Lewis looks at the unknowable vastness of empty space, the futility of all endeavor as evidence that God can't exist, or if He did, that He was a evil spirit. It is a position the Children of the Sixties can relate to: why are we here? What is my purpose? Lewis answers not for himself, but for all living things: life is futile. A waste of effort. We are all doomed, and all our flailing about is for naught for it will all be nothing in the end. He leaves this line of thought there, but I consider one further point of bias. It may be inherent in most species, it is certainly prevalent in humans: what has been in the past, will be in the future. We are conditioned by the fact that yesterday the sun rose, and set, and today it rose so therefore it must set again. However, our recorded experience is limited - a couple thousand years on one planet, in one galaxy, in the face of billions of years of universe life - any suggestion that ANY part of our experience constitutes "normal" in the larger scheme of things is without merit.

There was one question which I never dreamed of raising. I never noticed that the very strength and facility of the pessimists' case at once poses us a problem. If the universe is so bad, or even half so bad, how on earth did human beings ever come to attribute it to the activity of a wise and good Creaters. Men are fools, perhaps; but hardly so foolish as that.


It appears that the Problem Lewis has is not with pain, or suffering, but with death. If everything ends, then what value did it have in existing? And in his mind, death is evil. Of course, there is no life without death, it is a consequence unavoidable. Even Christ died. However, God is eternal.

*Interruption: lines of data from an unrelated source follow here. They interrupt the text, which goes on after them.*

hybrid DFT (HSE06) predicts that Ba3 Ce2 N6 U1 in C2/m, monoclinic has a largest unsigned sphere-projected magnetic moment among uranium sites of 0.90 Bohr magnetons.
hybrid DFT (HSE06) predicts that Ba2PdScO6 in Fm-3m has a largest unsigned sphere-projected magnetic moment among palladium sites of 0.26 Bohr magnetons and a largest unsigned sphere-projected magnetic moment among oxygen sites of 0.12 Bohr magnetons.
hybrid DFT (HSE06) predicts that Ag3 F12 Pb4 in Im3̄, cubic has a largest unsigned sphere-projected magnetic moment among silver sites of 0.18 Bohr magnetons.
hybrid DFT (HSE06) predicts that VAs3O9 in Cc has a largest unsigned sphere-projected magnetic moment among vanadium sites of 1.54 Bohr magnetons.
hybrid DFT (HSE06) predicts that ZnCoO(PO4) in P-1 has a largest unsigned sphere-projected magnetic moment among cobalt sites of 3.02 Bohr magnetons.
hybrid DFT (HSE06) gives Ba1 Cd2 Co1 F8 in P2/m, monoclinic a largest unsigned sphere-projected magnetic moment among cobalt sites of 2.67 Bohr magnetons.
hybrid DFT (HSE06) gives Co1 F7 Y1 in P2₁/c, monoclinic a largest unsigned sphere-projected magnetic moment among cobalt sites of 0.90 Bohr magnetons.
hybrid DFT (HSE06) predicts that Na2MnU2(C2O4)6·4H2O in P-1 has a largest unsigned sphere-projected magnetic moment among manganese sites of 4.30 Bohr magnetons and a largest unsigned sphere-projected magnetic moment among uranium sites of 1.75 Bohr magnetons.
hybrid DFT (HSE06) predicts that O6 Se1 Sr1 V1 in P3̄1c, trigonal has a largest unsigned sphere-projected magnetic moment among vanadium sites of 0.77 Bohr magnetons.
hybrid DFT (HSE06) predicts that Fe2 O9 Sr3 Y1 in P3̄m1, trigonal has a largest unsigned sphere-projected magnetic moment among iron sites of 3.18 Bohr magnetons.
hybrid DFT (HSE06) gives SrCrAsO6 in P312 a largest unsigned sphere-projected magnetic moment among chromium sites of 0.99 Bohr magnetons.
hybrid DFT (HSE06) predicts that As1 F12 Rb6 in R3̄, rhombohedral has a largest unsigned sphere-projected magnetic moment among fluorine sites of 0.17 Bohr magnetons.
hybrid DFT (HSE06) predicts that Sr4IrO6 in R-3c has a largest unsigned sphere-projected magnetic moment among iridium sites of 0.52 Bohr magnetons.
hybrid DFT (HSE06) gives Ag1 Mn4 O8 in C2/m, monoclinic a largest unsigned sphere-projected magnetic moment among manganese sites of 3.16 Bohr magnetons.
hybrid DFT (HSE06) gives C₁₀H₁₀CuN₆O₆ in P1̄, triclinic a largest unsigned sphere-projected magnetic moment among copper sites of 0.72 Bohr magnetons.
hybrid DFT (HSE06) gives Ag1 Cd1 F6 Rb2 in I4/mmm, tetragonal a largest unsigned sphere-projected magnetic moment among silver sites of 0.62 Bohr magnetons.
hybrid DFT (HSE06) predicts that Ba3 Fe2 Np1 O9 in P3̄m1, trigonal has a largest unsigned sphere-projected magnetic moment among iron sites of 3.93 Bohr magnetons and a largest unsigned sphere-projected magnetic moment among neptunium sites of 1.17 Bohr magnetons.
hybrid DFT (HSE06) predicts that Ba1 O4 Pd2 in I4₁/a, tetragonal has a largest unsigned sphere-projected magnetic moment among palladium sites of 0.42 Bohr magnetons and a largest unsigned sphere-projected magnetic moment among oxygen sites of 0.25 Bohr magnetons.
hybrid DFT (HSE06) gives Cl6 Cs1 Mg1 Pb1 in P312, trigonal a largest unsigned sphere-projected magnetic moment among lead sites of 0.20 Bohr magnetons and a largest unsigned sphere-projected magnetic moment among chlorine sites of 0.11 Bohr magnetons.
hybrid DFT (HSE06) predicts that Cu1 Ni1 Se2 in P1̄, triclinic has a largest unsigned sphere-projected magnetic moment among nickel sites of 1.12 Bohr magnetons.
hybrid DFT (HSE06) gives Co1 F2 I2 in Cmmm, orthorhombic a largest unsigned sphere-projected magnetic moment among cobalt sites of 2.80 Bohr magnetons, a largest unsigned sphere-projected magnetic moment among iodine sites of 0.27 Bohr magnetons and a largest unsigned sphere-projected magnetic moment among fluorine sites of 0.19 Bohr magnetons.
hybrid DFT (HSE06) predicts that C₁₈H₂₀CuN₂O₁₀S₂ in P1̄, triclinic has a largest unsigned sphere-projected magnetic moment among copper sites of 0.72 Bohr magnetons.
hybrid DFT (HSE06) predicts that Br2 Cl4 Cs2 V1 in I4/mmm, tetragonal has a largest unsigned sphere-projected magnetic moment among vanadium sites of 0.96 Bohr magnetons.
hybrid DFT (HSE06) gives Al1 O4 W1 in Cmmm, orthorhombic a largest unsigned sphere-projected magnetic moment among tungsten sites of 0.35 Bohr magnetons.
hybrid DFT (HSE06) predicts that Cu1 Ni3 Se4 in P4̄m2, tetragonal has a largest unsigned sphere-projected magnetic moment among nickel sites of 1.42 Bohr magnetons.
hybrid DFT (HSE06) predicts that Sm3Os2O10 in P-1 (remark: 4f moments left out) has a largest unsigned sphere-projected magnetic moment among osmium sites of 0.66 Bohr magnetons and a largest unsigned sphere-projected magnetic moment among oxygen sites of 0.10 Bohr magnetons.
hybrid DFT (HSE06) gives As1 K1 Rb1 in Pmma, orthorhombic a largest unsigned sphere-projected magnetic moment among arsenic sites of 0.16 Bohr magnetons.
hybrid DFT (HSE06) gives CsLiMnCl6 in P312 a largest unsigned sphere-projected magnetic moment among manganese sites of 3.18 Bohr magnetons.
hybrid DFT (HSE06) gives Li3 Pa2 Rh1 Se6 in C2/m, monoclinic a largest unsigned sphere-projected magnetic moment among protactinium sites of 0.90 Bohr magnetons.
hybrid DFT (HSE06) gives Cl9 Mn2 Rb3 Sn1 in P3̄m1, trigonal a largest unsigned sphere-projected magnetic moment among manganese sites of 4.45 Bohr magnetons.
hybrid DFT (HSE06) gives GaMoO4 in I41md a largest unsigned sphere-projected magnetic moment among molybdenum sites of 0.52 Bohr magnetons.
hybrid DFT (HSE06) predicts that Cl6 Cu1 Rb1 Ru1 in C2, monoclinic has a largest unsigned sphere-projected magnetic moment among ruthenium sites of 0.74 Bohr magnetons and a largest unsigned sphere-projected magnetic moment among copper sites of 0.67 Bohr magnetons.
DFT results

With rev-vdW-DF2, we obtain for a neutral Vac(Te) center (next to 3 Mo) in hexagonal WMoTe4 (P-6m2) (24-atom cell, from the pure elements) (remark: doubtful) a formation energy E_f of 2.9 eV. With PBE, we obtain for a neutral Vac(Cd) center in trigonal CdHgSSe (P3m1) (36-atom cell, from the pure elements) a formation energy E_f of 3.1 eV. With SevenNet-l3i5+D3(BJ) (machine-learned potential), we obtain for a neutral Vac(Ga) center in cubic GaP (32-atom cell, Ga-rich) a formation energy E_f of 3.0 eV. With PBEsol, we obtain for a neutral Co(Ni) center in rhombohedral Ru2CoNiAl4 (R-3m) (32-atom cell, from the pure elements) a formation energy E_f of 0.3 eV. With PBE, we obtain for a neutral Vac(Si) center (site 2 of 5) in monoclinic GeSi5N8 (Pm) (28-atom cell, from the pure elements) (remark: doubtful: the run may have ended in a false, metastable or unconverged electronic or spin state) a formation energy E_f of 11.3 eV. Calculations on a neutral Sn(Pb) center in rhombohedral SnPbSSe (R3m) (28-atom cell, from the pure elements) with LDA (remark: doubtful: it includes the strain energy of another functional's geometry) yield a formation energy E_f of 0.2 eV. Calculations on a neutral Vac(Ge) center (site 3 of 4) in monoclinic Ge7Si3 (Cm) (30-atom cell, Ge-rich) with PBEsol (remark: doubtful) yield a formation energy E_f of 2.7 eV. Calculations on a neutral Vac(N) center in trigonal Ga2NAs (P3m1) (36-atom cell, from the pure elements) with PBE yield a formation energy E_f of 0.1 eV. With MACE-MPA-0+D3(BJ) (machine-learned potential), we obtain for a neutral Vac(I) center (site 1 of 2) in beta-BiI (C2/m) (24-atom cell, Bi-rich) a formation energy E_f of 1.0 eV. Calculations on a neutral Vac(Cu) center in tetragonal IrCuAl4 (I422) (24-atom cell, from the pure elements) with r2SCAN yield a formation energy E_f of 1.1 eV. With r2SCAN, we obtain for a neutral Vac(Se) center in chalcopyrite CuAlSe2 (32-atom cell, from the pure elements) (remark: doubtful: it includes the strain energy of another functional's geometry) a formation energy E_f of 3.7 eV. With PBEsol, we obtain for a neutral Hf vacancy (7-fold site) in a sheet of Hf2Te3S3 (under +1% of biaxial strain in its plane, 32-atom cell, from the pure elements) a formation energy E_f of 4.4 eV. Calculations on a neutral N(i) center in rhombohedral Sc4InN5 (R-3m) (30-atom cell, from the pure elements) with vdW-DF-C09 (remark: doubtful: it includes the strain energy of another functional's geometry) yield a formation energy E_f of 2.9 eV. Calculations on a neutral Vac(Ta) center in orthorhombic TaB (Cmcm) (28-atom cell, Ta-rich) with SevenNet-0 (machine-learned potential) yield a formation energy E_f of 3.5 eV. Calculations on a neutral Al(i) center in trigonal Ga2AlAs2Sb (P3m1) (24-atom cell, from the pure elements) with PBE (remark: doubtful) yield a formation energy E_f of 2.0 eV. Calculations on a neutral Vac(In) center in rhombohedral InGaAsSb (R3m) (28-atom cell, from the pure elements) with PBEsol yield a formation energy E_f of 3.0 eV. Calculations on a neutral Va(Nb) center in hexagonal VNbSe4 (P-6m2) (24-atom cell, from the pure elements) with MACE-MPA-0 (machine-learned potential) (remark: doubtful: it includes the strain energy of another functional's geometry) yield a formation energy E_f of 4.0 eV. Calculations on a neutral Mo-on-W antisite (next to 4 S and 2 Se) in WMoS2Se2 (Pm) (24-atom cell, from the pure elements) with PBE (remark: doubtful: it includes the strain energy of another functional's geometry) yield a formation energy E_f of -0.3 eV. Calculations on a neutral Vac(Ba) center in C15 Laves phase BaPd2 (Fd-3m) (24-atom cell, Pd-rich) with r2SCAN yield a formation energy E_f of -0.3 eV. Calculations on a neutral Vac(O) center (4-fold site) in baddeleyite (ZrO2) (24-atom cell, Zr-rich) with MACE-MPA-0 (machine-learned potential) yield a formation energy E_f of 0.8 eV. With PET-OMat-S (machine-learned potential), we obtain for a neutral Vac(Al) center in rhombohedral ScAlCTe (R3m) (28-atom cell, from the pure elements) a formation energy E_f of 3.1 eV. Calculations on a neutral Vac(Pb) center (site 1 of 3) in triclinic Pb5CdTe6 (P-1) (24-atom cell, from the pure elements) with optB88-vdW (remark: doubtful: it includes the strain energy of another functional's geometry) yield a formation energy E_f of 2.1 eV. Calculations on a neutral Vac(Ru) center in rutile-type RuO2 (24-atom cell, Ru-rich) with optB88-vdW (remark: doubtful: it includes the strain energy of another functional's geometry) yield a formation energy E_f of 3.4 eV. With r²SCAN+D3(BJ), we obtain for a neutral As(Sb) center in trigonal In4PAs2Sb (P3m1) (32-atom cell, from the pure elements) (remark: doubtful: it includes the strain energy of another functional's geometry) a formation energy E_f of -0.4 eV.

Having no death, is God alive? (That is just a side thought!) Actually, Lewis avoids this line of thought for the more interesting idea of what is good.

For some reason, never addressed, Lewis considers God good but that is at odds with his perception that the Universe is evil. He wants to explore how man reached this conclusion.

At all times, then, an inference from the course of events in this world to the goodness and wisdom of the Creater would have been equally preposterous; and it was never made.


His point is that experience and knowledge could not have led us to the position that God was good. He omits the obvious that all our experience and knowledge could not have led us to the position that God existed at all. He doesn't want to go there, or doesn't consider the possibility.

I will admit I am average writer at best, but the following is very strange even to me:

To prehistoric man the neighbouring forest must have been infinite enough, and the utterly alient and infest which we have to fetch from the thought of cosmic rays and cooling suns, came snuffing and howling nightly to his very doors. Certainly at all periods the pain and waste of human life was equally obvious. Our own religion begins among the Jews, a people squeezed between great warlike empires, continually defeated and led captive, familiar as Poland or Armenia with the tragic story of the conquered. It is mere nonsense to put pain among the discoveries of science. Lay down this book and reflect for five minutes on the fact that all the great religions were first preached, and long practised, in a world without chloroform.


Emphasis mine. Where did that statement come from? Did he have an entire thought erased from the draft, leaving the highlighted line adrift?

To Lewis, the study of pain is not to be left to science. It is the perview of religion. Pain can not be measured or even described. It is in the same category as beauty. Subject to the same limitations as any other subjective topic, one person's pain is another person's pleasure. Therefore, it must be put into the context of perception rather than a field of study. Pain is not about what is happening to you, but how you feel about it.